Generally, you'd model 1 side of the relationship (eg., Customer.Orders or Order.Customer) for traversal. The other can be fetched from the appropriate Repository (eg., CustomerRepository.GetCustomerFor(Order) or OrderRepository.GetOrdersFor(Customer)).
Wouldn't that mean that the OrderRepository would have to know something about how to create a Customer? Wouldn't that be beyond what OrderRepository should be responsible for...
The OrderRepository would know how to use an ICustomerRepository.FindById(int). You can inject the ICustomerRepository. Some may be uncomfortable with that, and choose to put it into a service layer - but I think that's overkill. There's no particular reason repositories can't know about and use each other.

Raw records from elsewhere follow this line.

a tetragonal Ag2Zr(100) slab (I4/mmm) (thickness t = 3.5 Å) was studied in r2SCAN, where its surface energy equals 1.64 J m-2.
The (101) surface of W4Rh5Zn (P4/mmm) (10.9 Å film) was studied in SevenNet-l3i5 (machine-learned potential), where its surface energy equals 2.28 J m-2.
a rhombohedral AlCu5AgPt(11-20) slab (R3m) (thickness t = 10.4 Å) was studied in PET-OMat-S (machine-learned potential), where its surface energy equals 1.26 J m-2.
an orthorhombic Sc3SiSe2(001) slab (Immm) (thickness t = 11.5 Å) was studied in HSE06 (remark: doubtful: it includes the strain energy of another functional's geometry), where its surface energy equals 0.80 J m-2.
a cubic SnNiRh2(110) slab (Fm-3m) (thickness t = 6.5 Å) was studied in HSE06 (remark: doubtful: it includes the strain energy of another functional's geometry), where its surface energy equals 1.09 J m-2.
Within PBEsol+U, an orthorhombic CuYO3(100) slab (Pnma) (thickness t = 6.2 Å) (remark: doubtful: it includes the strain energy of another functional's geometry) is found to have a surface energy of 1.22 J m-2.
The (001) surface of CoPd2 (Immm) (8.1 Å film) was studied in EAM (force field), where its surface energy equals 1.88 J m-2.
Within HISS, a monoclinic AlAg2(010) slab (P2_1/m) (thickness t = 10.4 Å) (remark: doubtful: it includes the strain energy of another functional's geometry) is found to have a surface energy of 1.02 J m-2.
Within r2SCAN, a monoclinic GaZnAgSe3(010) slab (Cm) (thickness t = 4.0 Å) is found to have a surface energy of 0.28 J m-2.
Within LDA, a tetragonal Rh8V(110) slab (I4/mmm) (thickness t = 11.3 Å) (remark: doubtful: it includes the strain energy of another functional's geometry) is found to have a surface energy of 2.86 J m-2.
Within r2SCAN, a cubic PtGe2(110) slab (Fm-3m) (thickness t = 10.6 Å) is found to have a surface energy of 0.78 J m-2.
Within HSE06, a tetragonal RuMo4Nb5(110) slab (P4/mmm) (thickness t = 4.5 Å) (remark: doubtful: it includes the strain energy of another functional's geometry) is found to have a surface energy of 2.85 J m-2.
an orthorhombic In3Ir(100) slab (Pnma) (thickness t = 3.7 Å) was studied in r2SCAN, where its surface energy equals 0.74 J m-2.
Within PBEsol, an InNaSi2O6 pyroxene(001) slab (thickness t = 7.7 Å) is found to have a surface energy of 1.26 J m-2.
Within r2SCAN, a tetragonal Zn2Au4Ce(100) slab (I4/mmm) (thickness t = 10.4 Å) (remark: doubtful: it includes the strain energy of another functional's geometry) is found to have a surface energy of 1.14 J m-2.
The (11-20) surface of MnPtGe (P-6m2) (4.2 Å film) was studied in MACE-MPA-0 (machine-learned potential), where its surface energy equals 1.14 J m-2.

I'm confused because returning a Customer directly seems like it would make writing code against the model easier, and is not much harder to setup if I am using an ORM like NHibernate. Yet I'm fairly certain this would be violating the boundaries between aggregate roots/repositories.
Aggregate roots are allowed to hold references to other aggregate roots. In fact, anything is allowed to hold a reference to an aggregate root. An aggregate root cannot hold a reference to a non-aggregate root entity that doesn't belong to it, though.
Eg., Customer cannot hold a reference to OrderLines - since OrderLines properly belongs as an entity on the Order aggregate root.
Second, where and how should a cascade on delete relationship be enforced for two aggregate roots?
If (and I stress if, because it's a peculiar requirement) that's actually a use case, it's an indication that Customer should be your sole aggregate root. In most real-world systems, however, we wouldn't actually delete a Customer that has associated Orders - we may deactivate them, move their Orders to a merged Customer, etc. - but not out and out delete the Orders.
That being said, while I don't think it's pure-DDD, most folks will allow some leniency in following a unit of work pattern where you delete the Orders and then the Customer (which would fail if Orders still existed). You could even have the CustomerRepository do the work, if you like (though I'd prefer to make it more explicit myself). It's also acceptable to allow the orphaned Orders to be cleaned up later (or not). The use case makes all the difference here.
Should I instead have a CustomerManagment service which handles deleting Customers and their associated Orders which would references both a IOrderRepository and ICustomerRepository? In that case how can I be sure that people know to use the Service and not the repository to delete Customers. Is that just down to educating them on how to use the model correctly?
I probably wouldn't go a service route for something so intimately tied to the repository. As for how to make sure a service is used...you just don't put a public Delete on the CustomerRepository. Or, you throw an error if deleting a Customer would leave orphaned Orders.
Another option would be to have a ValueObject describing the association between the Order and the Customer ARs, VO which will contain the CustomerId and additional information you might need - name,address etc (something like ClientInfo or CustomerData).
This has several advantages:
Your ARs are decoupled - and now can be partitioned, stored as event streams etc.
In the Order ARs you usually need to keep the information you had about the customer at the time of the order creation and not reflect on it any future changes made to the customer.
In almost all the cases the information in the value object will be enough to perform the read operations ( display customer info with the order ).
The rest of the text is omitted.